WHAT THE TASK REQUIRES -> Every line of the entries below from the one containing "MnFe3N4 (manganese iron" to the one containing "CS14 [R-3m, no.", both ends included, must be written out exactly. No other line belongs in the answer.

[Saved data entries]
★ ★ ★
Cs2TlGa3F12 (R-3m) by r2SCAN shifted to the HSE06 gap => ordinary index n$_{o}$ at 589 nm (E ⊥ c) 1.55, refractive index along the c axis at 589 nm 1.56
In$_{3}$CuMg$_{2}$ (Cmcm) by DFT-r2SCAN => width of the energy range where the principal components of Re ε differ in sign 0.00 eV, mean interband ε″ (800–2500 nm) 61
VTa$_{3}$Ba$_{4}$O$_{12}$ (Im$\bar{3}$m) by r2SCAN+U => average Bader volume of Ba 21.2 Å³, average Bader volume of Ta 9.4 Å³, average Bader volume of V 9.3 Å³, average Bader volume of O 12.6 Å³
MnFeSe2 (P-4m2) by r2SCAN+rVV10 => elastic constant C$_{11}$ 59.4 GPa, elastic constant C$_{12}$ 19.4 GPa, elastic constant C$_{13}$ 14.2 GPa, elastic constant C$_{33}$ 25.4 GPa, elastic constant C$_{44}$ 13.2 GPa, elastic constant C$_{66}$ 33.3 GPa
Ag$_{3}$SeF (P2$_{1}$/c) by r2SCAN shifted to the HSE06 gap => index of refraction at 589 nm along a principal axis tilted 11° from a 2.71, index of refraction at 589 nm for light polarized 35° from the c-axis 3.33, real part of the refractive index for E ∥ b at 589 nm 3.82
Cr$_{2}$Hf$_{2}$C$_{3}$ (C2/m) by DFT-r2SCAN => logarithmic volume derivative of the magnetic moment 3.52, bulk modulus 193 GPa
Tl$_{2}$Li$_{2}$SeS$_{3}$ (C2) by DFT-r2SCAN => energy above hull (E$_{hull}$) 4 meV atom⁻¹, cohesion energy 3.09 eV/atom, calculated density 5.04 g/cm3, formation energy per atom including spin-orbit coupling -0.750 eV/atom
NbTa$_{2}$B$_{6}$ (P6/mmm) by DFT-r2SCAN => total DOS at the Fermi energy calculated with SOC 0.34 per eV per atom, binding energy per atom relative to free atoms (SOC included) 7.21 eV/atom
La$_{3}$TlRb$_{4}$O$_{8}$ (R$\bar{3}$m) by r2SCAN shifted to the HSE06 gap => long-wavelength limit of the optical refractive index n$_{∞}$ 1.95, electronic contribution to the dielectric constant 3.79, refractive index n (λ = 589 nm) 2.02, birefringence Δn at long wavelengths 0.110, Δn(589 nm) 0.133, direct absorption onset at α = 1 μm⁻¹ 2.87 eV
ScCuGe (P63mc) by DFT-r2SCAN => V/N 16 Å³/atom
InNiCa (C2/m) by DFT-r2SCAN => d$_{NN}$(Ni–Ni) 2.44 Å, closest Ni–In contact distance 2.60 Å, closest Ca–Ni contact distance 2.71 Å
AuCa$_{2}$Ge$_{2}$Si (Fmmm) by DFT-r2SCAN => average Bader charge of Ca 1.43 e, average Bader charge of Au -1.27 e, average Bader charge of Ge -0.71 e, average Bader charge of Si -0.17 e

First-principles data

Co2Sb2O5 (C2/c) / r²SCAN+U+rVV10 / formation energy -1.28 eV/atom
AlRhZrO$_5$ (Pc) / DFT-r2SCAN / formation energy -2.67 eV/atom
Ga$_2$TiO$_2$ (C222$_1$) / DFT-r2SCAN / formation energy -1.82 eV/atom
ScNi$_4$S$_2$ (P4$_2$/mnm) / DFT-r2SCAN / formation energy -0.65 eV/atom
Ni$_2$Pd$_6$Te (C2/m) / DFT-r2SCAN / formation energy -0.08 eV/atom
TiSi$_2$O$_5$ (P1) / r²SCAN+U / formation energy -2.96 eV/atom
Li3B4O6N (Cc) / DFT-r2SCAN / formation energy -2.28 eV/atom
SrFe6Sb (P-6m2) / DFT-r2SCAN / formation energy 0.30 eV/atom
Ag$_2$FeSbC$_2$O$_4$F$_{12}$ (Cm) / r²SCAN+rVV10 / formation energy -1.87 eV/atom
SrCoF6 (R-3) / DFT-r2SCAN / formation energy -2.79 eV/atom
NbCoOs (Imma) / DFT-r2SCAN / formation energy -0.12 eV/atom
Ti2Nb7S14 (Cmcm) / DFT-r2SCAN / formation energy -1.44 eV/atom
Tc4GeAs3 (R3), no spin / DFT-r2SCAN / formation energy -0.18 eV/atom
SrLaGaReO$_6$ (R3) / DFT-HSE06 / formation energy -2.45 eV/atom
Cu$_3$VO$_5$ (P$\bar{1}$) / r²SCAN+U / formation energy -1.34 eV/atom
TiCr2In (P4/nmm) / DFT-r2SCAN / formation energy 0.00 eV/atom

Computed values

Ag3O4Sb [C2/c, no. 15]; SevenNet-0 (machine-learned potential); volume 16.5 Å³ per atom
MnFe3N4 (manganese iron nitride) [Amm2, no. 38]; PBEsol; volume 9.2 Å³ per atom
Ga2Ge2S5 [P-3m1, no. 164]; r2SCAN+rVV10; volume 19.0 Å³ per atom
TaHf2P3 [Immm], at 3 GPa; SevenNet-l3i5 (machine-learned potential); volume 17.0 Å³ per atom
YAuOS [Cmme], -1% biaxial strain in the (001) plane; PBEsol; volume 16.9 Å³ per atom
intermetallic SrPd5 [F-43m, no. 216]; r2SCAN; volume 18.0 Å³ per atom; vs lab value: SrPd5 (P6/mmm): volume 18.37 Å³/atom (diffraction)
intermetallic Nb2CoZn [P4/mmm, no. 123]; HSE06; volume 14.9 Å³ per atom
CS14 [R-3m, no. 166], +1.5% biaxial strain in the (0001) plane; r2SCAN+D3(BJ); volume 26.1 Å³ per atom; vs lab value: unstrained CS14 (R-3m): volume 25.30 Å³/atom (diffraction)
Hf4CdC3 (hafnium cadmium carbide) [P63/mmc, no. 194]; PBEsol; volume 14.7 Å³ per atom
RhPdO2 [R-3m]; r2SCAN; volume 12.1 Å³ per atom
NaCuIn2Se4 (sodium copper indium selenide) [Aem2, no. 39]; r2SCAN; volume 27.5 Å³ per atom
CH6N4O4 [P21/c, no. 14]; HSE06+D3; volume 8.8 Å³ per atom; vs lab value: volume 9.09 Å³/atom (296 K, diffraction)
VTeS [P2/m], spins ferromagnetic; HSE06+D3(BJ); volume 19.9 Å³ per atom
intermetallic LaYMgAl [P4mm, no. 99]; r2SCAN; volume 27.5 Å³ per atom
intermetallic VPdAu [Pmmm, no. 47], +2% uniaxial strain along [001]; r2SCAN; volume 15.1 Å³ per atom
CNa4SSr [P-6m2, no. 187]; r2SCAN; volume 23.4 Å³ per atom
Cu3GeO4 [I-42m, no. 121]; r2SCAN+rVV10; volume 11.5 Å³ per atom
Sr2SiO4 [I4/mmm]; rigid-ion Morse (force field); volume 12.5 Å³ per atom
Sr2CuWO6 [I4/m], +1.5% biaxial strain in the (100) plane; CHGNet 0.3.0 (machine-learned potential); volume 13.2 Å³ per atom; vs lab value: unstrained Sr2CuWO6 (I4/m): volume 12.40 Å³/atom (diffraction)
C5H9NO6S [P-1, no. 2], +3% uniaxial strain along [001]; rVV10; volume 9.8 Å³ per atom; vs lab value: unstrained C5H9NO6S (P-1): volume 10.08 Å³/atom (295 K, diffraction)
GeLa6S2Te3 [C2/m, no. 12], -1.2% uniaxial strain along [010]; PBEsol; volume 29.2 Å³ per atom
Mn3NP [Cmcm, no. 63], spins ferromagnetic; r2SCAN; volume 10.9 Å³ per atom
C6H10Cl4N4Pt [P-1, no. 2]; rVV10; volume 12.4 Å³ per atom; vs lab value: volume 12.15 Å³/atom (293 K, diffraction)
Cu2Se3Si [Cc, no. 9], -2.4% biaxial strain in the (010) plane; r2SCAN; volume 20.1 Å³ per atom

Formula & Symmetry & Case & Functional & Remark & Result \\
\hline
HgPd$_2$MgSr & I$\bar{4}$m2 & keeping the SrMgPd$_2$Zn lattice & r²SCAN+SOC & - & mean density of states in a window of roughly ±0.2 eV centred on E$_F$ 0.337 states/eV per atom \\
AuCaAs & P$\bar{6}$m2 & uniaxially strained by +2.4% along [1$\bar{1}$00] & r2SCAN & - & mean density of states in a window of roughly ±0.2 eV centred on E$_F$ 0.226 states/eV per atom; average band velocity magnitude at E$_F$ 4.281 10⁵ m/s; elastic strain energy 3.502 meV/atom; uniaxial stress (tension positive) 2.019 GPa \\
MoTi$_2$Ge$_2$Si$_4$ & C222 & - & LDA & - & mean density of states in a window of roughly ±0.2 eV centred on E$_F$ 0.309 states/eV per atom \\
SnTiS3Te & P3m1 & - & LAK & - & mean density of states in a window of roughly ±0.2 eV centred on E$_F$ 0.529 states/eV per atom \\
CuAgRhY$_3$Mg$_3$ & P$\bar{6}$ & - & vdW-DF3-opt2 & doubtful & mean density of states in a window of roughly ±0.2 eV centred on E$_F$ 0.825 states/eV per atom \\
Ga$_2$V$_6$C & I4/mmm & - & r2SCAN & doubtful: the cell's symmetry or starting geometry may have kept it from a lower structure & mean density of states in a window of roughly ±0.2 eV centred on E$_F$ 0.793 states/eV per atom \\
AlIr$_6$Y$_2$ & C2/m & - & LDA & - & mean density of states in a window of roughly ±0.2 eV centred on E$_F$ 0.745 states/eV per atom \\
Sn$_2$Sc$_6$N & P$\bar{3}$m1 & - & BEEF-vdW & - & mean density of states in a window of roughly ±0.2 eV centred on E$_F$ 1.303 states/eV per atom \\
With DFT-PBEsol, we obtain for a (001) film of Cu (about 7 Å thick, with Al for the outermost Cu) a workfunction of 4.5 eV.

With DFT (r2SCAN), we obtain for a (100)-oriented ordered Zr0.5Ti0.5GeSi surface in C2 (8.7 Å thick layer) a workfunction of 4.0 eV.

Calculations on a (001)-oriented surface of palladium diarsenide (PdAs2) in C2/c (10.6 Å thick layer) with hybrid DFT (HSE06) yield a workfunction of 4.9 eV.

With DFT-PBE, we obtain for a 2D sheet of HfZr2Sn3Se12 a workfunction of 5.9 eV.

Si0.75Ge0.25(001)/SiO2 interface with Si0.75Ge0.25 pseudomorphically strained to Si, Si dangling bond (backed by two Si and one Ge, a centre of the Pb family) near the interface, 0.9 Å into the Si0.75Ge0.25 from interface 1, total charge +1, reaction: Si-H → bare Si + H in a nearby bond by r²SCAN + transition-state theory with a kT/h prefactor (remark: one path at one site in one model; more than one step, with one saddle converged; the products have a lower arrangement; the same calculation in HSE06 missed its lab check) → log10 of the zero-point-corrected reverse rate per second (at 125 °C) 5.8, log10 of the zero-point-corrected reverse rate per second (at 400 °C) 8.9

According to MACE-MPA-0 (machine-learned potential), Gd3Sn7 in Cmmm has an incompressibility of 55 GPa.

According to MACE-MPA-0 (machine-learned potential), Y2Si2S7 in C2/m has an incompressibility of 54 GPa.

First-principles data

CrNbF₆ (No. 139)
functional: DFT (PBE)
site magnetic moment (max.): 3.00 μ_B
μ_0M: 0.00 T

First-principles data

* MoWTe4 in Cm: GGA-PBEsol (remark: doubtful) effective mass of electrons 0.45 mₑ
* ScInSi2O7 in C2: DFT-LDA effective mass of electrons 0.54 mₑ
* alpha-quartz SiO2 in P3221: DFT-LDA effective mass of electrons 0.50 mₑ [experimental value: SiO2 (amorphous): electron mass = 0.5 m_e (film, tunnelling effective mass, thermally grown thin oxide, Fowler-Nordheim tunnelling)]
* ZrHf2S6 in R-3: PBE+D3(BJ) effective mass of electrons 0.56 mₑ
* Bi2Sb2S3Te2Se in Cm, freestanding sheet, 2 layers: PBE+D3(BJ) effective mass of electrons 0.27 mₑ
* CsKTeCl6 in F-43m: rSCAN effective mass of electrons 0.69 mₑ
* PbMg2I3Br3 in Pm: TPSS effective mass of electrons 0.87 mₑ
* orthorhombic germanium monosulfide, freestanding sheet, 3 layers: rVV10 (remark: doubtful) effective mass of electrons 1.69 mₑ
★ ★ ★
SOLUTION ->
MnFe3N4 (manganese iron nitride) [Amm2, no. 38]; PBEsol; volume 9.2 Å³ per atom
Ga2Ge2S5 [P-3m1, no. 164]; r2SCAN+rVV10; volume 19.0 Å³ per atom
TaHf2P3 [Immm], at 3 GPa; SevenNet-l3i5 (machine-learned potential); volume 17.0 Å³ per atom
YAuOS [Cmme], -1% biaxial strain in the (001) plane; PBEsol; volume 16.9 Å³ per atom
intermetallic SrPd5 [F-43m, no. 216]; r2SCAN; volume 18.0 Å³ per atom; vs lab value: SrPd5 (P6/mmm): volume 18.37 Å³/atom (diffraction)
intermetallic Nb2CoZn [P4/mmm, no. 123]; HSE06; volume 14.9 Å³ per atom
CS14 [R-3m, no. 166], +1.5% biaxial strain in the (0001) plane; r2SCAN+D3(BJ); volume 26.1 Å³ per atom; vs lab value: unstrained CS14 (R-3m): volume 25.30 Å³/atom (diffraction)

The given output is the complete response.